Written by Derek E. Weeks | Feb 19, 2024 4:04:11 PM

Community-led marketing requires you to think of yourself first as gathering, supporting, and empowering people to be active. In this orbit, you are not a primary creator of content people will consume. You are a facilitator of connections and trusted conversations. Sometimes, you are a content creator; at other times, you are a cheerleader of content creation. It’s less about you engaging with your community and more about community members engaging with each other. 

 

 

It is worth noting that the smartest marketers play a leading role in their external communities and connect their orbit 3 motions with internal initiatives. They will build feedback loops that help others in the company better understand what is happening in the market. They will also look for opportunities to connect community-led motions with brand and demand generation initiatives that support their business’ continued growth.

 

Don’t worry. We understand you were hired to promote your products and company.

You are not alone if you tell yourself that pursuing a community-led marketing initiative will feel awkward. Engaging in the market and not talking about your products or services is the antithesis of marketing.

Let’s face it: as a Chief Marketing Officer, you’ve made your living promoting and growing your business by doing the opposite. Like your colleagues in sales, your unspoken mantra is “always be pitching.” But if we are all honest with ourselves, we understand that it is more difficult to form trusted relationships in the market when your audience assumes that you are only engaging to benefit yourself.

 

 

Additionally, your CEO, CRO, and Board all want you to be promoting the business to accelerate growth. If no one talks about your business, you’ll have no business. 

As mentioned earlier, the best marketers operate in all three orbits. I would not tell you to stop investing in product and company go-to-market initiatives for your business. That would result in the end of your CMO stint. The journey we are taking here is about expanding your approach into the market by reaching new people and offering even more value in ways that can differentiate and distance your business from the competition.

 

The best marketing strategies incorporate all three orbits.

Community-led marketing strategies complement product- and brand-led initiatives by engaging a community of practice with similar interests to your business. Where your Orbit 1 and 2 strategies promote your products and services to target businesses, Orbit 3 aims to unite people with the same specialization or interest. 

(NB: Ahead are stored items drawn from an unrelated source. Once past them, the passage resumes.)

Relaxed point defects in InLuO3 (Ibca)

Each is one defect in a periodic cell, named by the atoms that it adds and removes. Nearby atoms may have rearranged, and its site needn't be the most stable one. Unless it was free, the lattice is the bulk crystal's, which may come from another functional.

One O vacancy (In16Lu16O47, charge +2), loosely relaxed in r2SCAN:
79
Lattice="10.2553 0 0 0 0 -10.273 0 10.2838 0" pbc="T T T"
Lu 5.179 2.47 -10.031
Lu 0.006 7.723 -9.927
O 3.543 1.357 -9.128
O 6.476 3.945 -9.123
O 1.604 6.392 -9.144
O 8.683 9.039 -9.142
O 9.147 1.614 -9.006
O 1.32 3.571 -9.05
O 6.275 6.765 -9.016
O 4.021 8.762 -9.029
O 6.361 1.099 -8.714
O 9.05 6.216 -8.695
O 1.221 9.207 -8.698
In 4.81 0.001 -7.691
In 7.664 2.559 -7.692
In 0.369 5.136 -7.702
In 2.565 7.73 -7.721
In 7.735 7.739 -7.699
In 9.884 10.267 -7.701
In 2.414 2.382 -7.648
In 5.654 5.253 -7.623
O 3.928 6.117 -6.834
O 1.165 1.013 -6.653
O 9.04 4.029 -6.74
O 6.354 9.187 -6.723
O 3.992 1.58 -6.394
O 6.233 3.589 -6.382
O 1.159 6.694 -6.385
O 9.156 8.706 -6.379
O 8.641 1.251 -6.271
O 1.597 3.836 -6.286
O 3.547 9.005 -6.273
O 6.782 6.43 -6.23
Lu 10.227 2.543 -5.457
Lu 5.141 7.715 -5.49
Lu 2.572 0.295 -5.101
Lu 7.714 4.798 -5.11
Lu 2.565 5.438 -5.131
Lu 7.698 9.944 -5.13
Lu 5.124 2.569 -4.773
Lu 0.013 7.699 -4.792
O 6.716 1.25 -4.002
O 8.665 6.392 -3.995
O 1.59 9.018 -3.998
O 1.117 1.558 -3.88
O 9.138 3.566 -3.881
O 3.538 3.884 -3.922
O 4.01 6.698 -3.941
O 6.236 8.695 -3.905
O 1.223 6.221 -3.556
O 9.048 9.175 -3.552
O 3.921 1.103 -3.544
O 6.34 4.033 -3.543
In 2.555 2.547 -2.565
In 7.71 2.555 -2.581
In 4.803 5.169 -2.572
In 9.866 5.166 -2.586
In 2.576 7.73 -2.598
In 7.696 7.721 -2.572
In 0.344 10.272 -2.566
In 5.477 10.254 -2.597
O 9.063 1.108 -1.569
O 1.144 4.046 -1.629
O 6.34 6.257 -1.576
O 3.916 9.2 -1.585
O 6.252 1.547 -1.273
O 3.551 6.432 -1.173
O 9.13 6.71 -1.235
O 1.135 8.72 -1.24
O 1.6 1.277 -1.125
O 3.973 3.645 -1.099
O 8.628 3.869 -1.097
O 6.725 9.04 -1.148
Lu 5.136 7.744 -0.35
Lu 10.249 2.561 -0.34
Lu 2.412 4.901 -0.205
Lu 7.724 0.308 -0.014
Lu 7.679 5.485 -0.012
Lu 2.565 9.969 -0.009

One O vacancy (In16Lu16O47, charge +1, atomic moments summing to 0.5 μB), loosely relaxed in r2SCAN:
79
Lattice="10.2553 0 0 0 0 -10.273 0 10.2838 0" pbc="T T T"
Lu 5.182 2.518 -9.979
Lu 0.004 7.719 -9.927
O 3.557 1.323 -9.137
O 6.641 3.892 -9.146
O 1.599 6.395 -9.144
O 8.675 9.028 -9.136
O 9.155 1.588 -9.017
O 1.234 3.575 -9.034
O 6.259 6.729 -9.03
O 4.014 8.746 -9.026
O 6.362 1.084 -8.708
O 9.053 6.227 -8.7
O 1.219 9.195 -8.693
In 2.519 2.493 -7.662
In 7.689 2.559 -7.699
In 0.36 5.143 -7.699
In 5.479 5.149 -7.71
In 2.56 7.725 -7.707
In 7.702 7.705 -7.702
In 4.805 10.279 -7.695
In 9.904 10.271 -7.697
O 3.891 6.2 -6.758
O 1.208 1.07 -6.695
O 9.05 4.03 -6.733
O 6.35 9.172 -6.719
O 4.017 1.559 -6.378
O 6.248 3.556 -6.389
O 1.125 6.706 -6.379
O 9.14 8.702 -6.383
O 8.665 1.242 -6.27
O 1.594 3.865 -6.269
O 6.709 6.373 -6.289
O 3.544 9.02 -6.268
Lu 10.243 2.556 -5.472
Lu 5.132 7.698 -5.496
Lu 2.571 0.313 -5.115
Lu 7.692 4.803 -5.145
Lu 2.556 5.458 -5.123
Lu 7.692 9.943 -5.136
Lu 5.133 2.57 -4.778
Lu 10.253 7.709 -4.788
O 6.719 1.247 -3.997
O 3.541 3.887 -3.95
O 8.653 6.394 -4.01
O 1.583 9.029 -4.002
O 1.118 1.568 -3.883
O 9.139 3.573 -3.891
O 4.006 6.709 -3.911
O 6.236 8.698 -3.902
O 6.344 4.038 -3.55
O 1.211 6.242 -3.55
O 9.041 9.184 -3.552
O 3.919 1.105 -3.543
In 2.563 2.559 -2.562
In 7.707 2.565 -2.58
In 4.797 5.16 -2.572
In 9.881 5.157 -2.583
In 2.569 7.733 -2.585
In 7.689 7.716 -2.575
In 0.344 10.282 -2.568
In 5.476 10.264 -2.585
O 9.055 1.11 -1.573
O 1.19 4.064 -1.595
O 6.34 6.252 -1.58
O 3.914 9.198 -1.578
O 6.247 1.563 -1.253
O 3.537 6.418 -1.16
O 9.134 6.718 -1.246
O 1.126 8.727 -1.24
O 1.596 1.276 -1.126
O 4 3.613 -1.15
O 8.656 3.883 -1.123
O 6.719 9.036 -1.144
Lu 10.253 2.569 -0.341
Lu 5.128 7.726 -0.345
Lu 2.49 4.858 -0.107
Lu 7.72 0.309 -0.007
Lu 7.686 5.483 -0.006
Lu 2.565 9.969 0.001

One Lu vacancy (In16Lu15O48, charge -3), loosely relaxed in r2SCAN:
79
Lattice="10.2553 0 0 0 0 -10.273 0 10.2838 0" pbc="T T T"
Lu 7.69 5.485 -10.271
Lu 2.562 9.943 -10.272
Lu 5.033 2.645 -9.917
Lu 0.037 7.673 -9.919
O 6.741 3.9 -9.155
O 3.523 1.22 -9.141
O 9.105 1.547 -9.051
O 1.53 6.446 -9.069
O 8.665 9.018 -9.138
O 6.232 6.714 -9.015
O 4.025 8.716 -9.025
O 0.965 3.411 -8.873
O 6.328 1.117 -8.695
O 9.012 6.241 -8.688
O 1.203 9.221 -8.703
O 4.038 3.886 -8.466
In 0.421 5.131 -7.788
In 4.772 0.021 -7.715
In 9.908 0.025 -7.726
In 2.557 2.619 -7.733
In 7.709 2.596 -7.733
In 5.461 5.133 -7.698
In 2.565 7.672 -7.745
In 7.693 7.711 -7.716
O 1.211 1.093 -6.702
O 9.053 4.074 -6.72
O 3.921 6.267 -6.702
O 6.345 9.201 -6.719
O 4.01 1.552 -6.363
O 6.29 3.555 -6.356
O 9.137 8.728 -6.38
O 8.664 1.266 -6.28
O 6.713 6.405 -6.269
O 1.108 6.724 -6.348
O 3.52 9.027 -6.291
O 1.587 3.903 -6.218
Lu 0.01 2.593 -5.494
Lu 5.114 7.727 -5.496
Lu 2.564 0.336 -5.138
Lu 7.691 4.807 -5.138
Lu 2.564 5.491 -5.138
Lu 7.694 9.971 -5.135
Lu 5.115 2.594 -4.779
Lu 0.014 7.728 -4.78
O 3.536 3.902 -4.056
O 6.719 1.266 -3.996
O 8.669 6.407 -4.004
O 1.608 9.028 -3.98
O 1.117 1.553 -3.908
O 9.093 3.557 -3.914
O 4.021 6.722 -3.925
O 6.247 8.727 -3.895
O 3.917 1.09 -3.571
O 6.331 4.075 -3.554
O 1.207 6.267 -3.572
O 9.04 9.199 -3.554
In 0.354 0.021 -2.557
In 9.926 5.133 -2.576
In 7.689 7.714 -2.557
In 5.478 0.025 -2.549
In 2.574 2.618 -2.542
In 7.672 2.592 -2.54
In 4.707 5.13 -2.485
In 2.565 7.673 -2.531
O 1.091 3.885 -1.806
O 9.056 1.118 -1.577
O 6.374 6.239 -1.587
O 3.926 9.226 -1.569
O 4.165 3.41 -1.399
O 9.151 6.711 -1.26
O 1.105 8.714 -1.251
O 6.276 1.55 -1.221
O 3.595 6.445 -1.209
O 1.607 1.221 -1.136
O 8.642 3.899 -1.12
O 6.717 9.017 -1.134
Lu 5.089 7.669 -0.356
Lu 0.096 2.642 -0.349
Lu 7.693 0.343 -0.002

One Lu vacancy (In16Lu15O48, charge -2, atomic moments summing to 0.9 μB), loosely relaxed in r2SCAN:
79
Lattice="10.2553 0 0 0 0 -10.273 0 10.2838 0" pbc="T T T"
Lu 5.045 2.634 -9.908
Lu 0.026 7.681 -9.93
O 3.525 1.219 -9.136
O 6.74 3.899 -9.148
O 1.554 6.431 -9.066
O 8.67 9.026 -9.145
O 9.129 1.563 -9.049
O 6.239 6.715 -9.014
O 4.025 8.712 -9.021
O 0.977 3.434 -8.898
O 6.335 1.116 -8.694
O 9.027 6.245 -8.693
O 1.211 9.195 -8.699
O 4.029 3.897 -8.476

You and your team spend most of your time in Orbit 1: product-led marketing. You describe your product, address customer pains, and highlight how your company and solutions can improve the customer’s world. Orbit 1 is required of all marketers.

You also invest time and effort into Orbit 2. Brand-led marketing supplements product-led efforts by inviting external voices within your community to reinforce Orbit 1 promises. Here, customer and partner voices reassure buying and renewal behaviors while celebrating wins they’ve achieved. 

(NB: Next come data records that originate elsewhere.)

Relaxed structures: W2Co3Pt4

Films of W2Co3Pt4 were cut with (100) or (110) faces. Each has the bulk's composition, and bare surfaces. Indices refer to the conventional cell of the ordered crystal (C2/m). The in-plane lattice was held at the bulk's, and all atoms relaxed.

The (100) surface of W2Co3Pt4 (C2/m), 12.1 Å film, spin-polarized, relaxed in PBEsol:
27
Lattice="7.9627 0 0 0 3.7699 0 0 0 23.9239" pbc="T T F"
Pt 0.175 0 6.644
W 2.687 0 6.773
Co 5.337 0 6.75
Co 1.48 1.885 7.692
Pt 4.095 1.885 7.8
Pt 6.748 1.885 7.896
W 0.008 0 9.321
Pt 2.803 0 9.295
Co 5.511 0 9.284
Co 6.763 1.885 10.476
Pt 1.489 1.885 10.634
W 4.242 1.885 10.608
Pt 5.541 0 11.886
Pt 0.227 0 12.038
Co 2.884 0 11.962
W 1.526 1.885 13.316
Pt 4.279 1.885 13.29
Co 6.968 1.885 13.448
Co 0.257 0 14.64
Pt 2.966 0 14.629
W 5.76 0 14.603
Pt 6.983 1.885 16.028
Pt 1.674 1.885 16.124
Co 4.288 1.885 16.232
Co 0.432 0 17.174
W 3.081 0 17.151
Pt 5.593 0 17.28

The (110) surface of W2Co3Pt4 (C2/m), 10.3 Å film, spin-polarized, relaxed in PBEsol:
27
Lattice="4.694 0.0005 0 -2.2465 7.5767 0 0 0 22.1286" pbc="T T F"
Pt 0.859 1.176 6.598
Co 1.566 3.698 6.713
W 2.409 6.19 6.796
Pt -0.818 3.032 7.532
Pt 0.095 5.538 7.547
Co 3.247 0.427 7.571
W 1.615 2.442 8.774
Co 2.388 4.864 8.79
Pt -1.333 7.39 8.849
Pt 3.984 1.661 9.925
Co 0.163 4.197 9.929
W 0.976 6.596 9.927
Pt 2.401 3.521 11.018
Co 1.664 0.978 11.064
Pt -1.32 6.012 11.111
Pt 4.039 0.296 12.204
W 0.106 2.938 12.201
Co 0.919 5.337 12.2
Pt 2.415 2.143 13.28
Co -1.306 4.669 13.339
W -0.533 7.091 13.354
Co 0.082 1.529 14.558
Pt 0.987 3.995 14.582
Pt 1.9 6.501 14.596
W 3.367 3.344 15.333
Co -0.485 5.836 15.416
Pt 2.469 0.78 15.531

Orbit 3 strategies play to a much larger community than the ones you’ve built around your product and company. The strategy requires your marketers to lead in facilitating communities of interest, connecting people, exchanging knowledge, and helping them level up their current practices. 

 

 

 

It’s important to recognize that just as product- and brand-led orbits are not mutually exclusive, the same goes for community-led orbits. Community-led marketing acts as a multiplier on top of product- and brand-led marketing. The best marketing leaders integrate all three orbits in their go-to-market plans.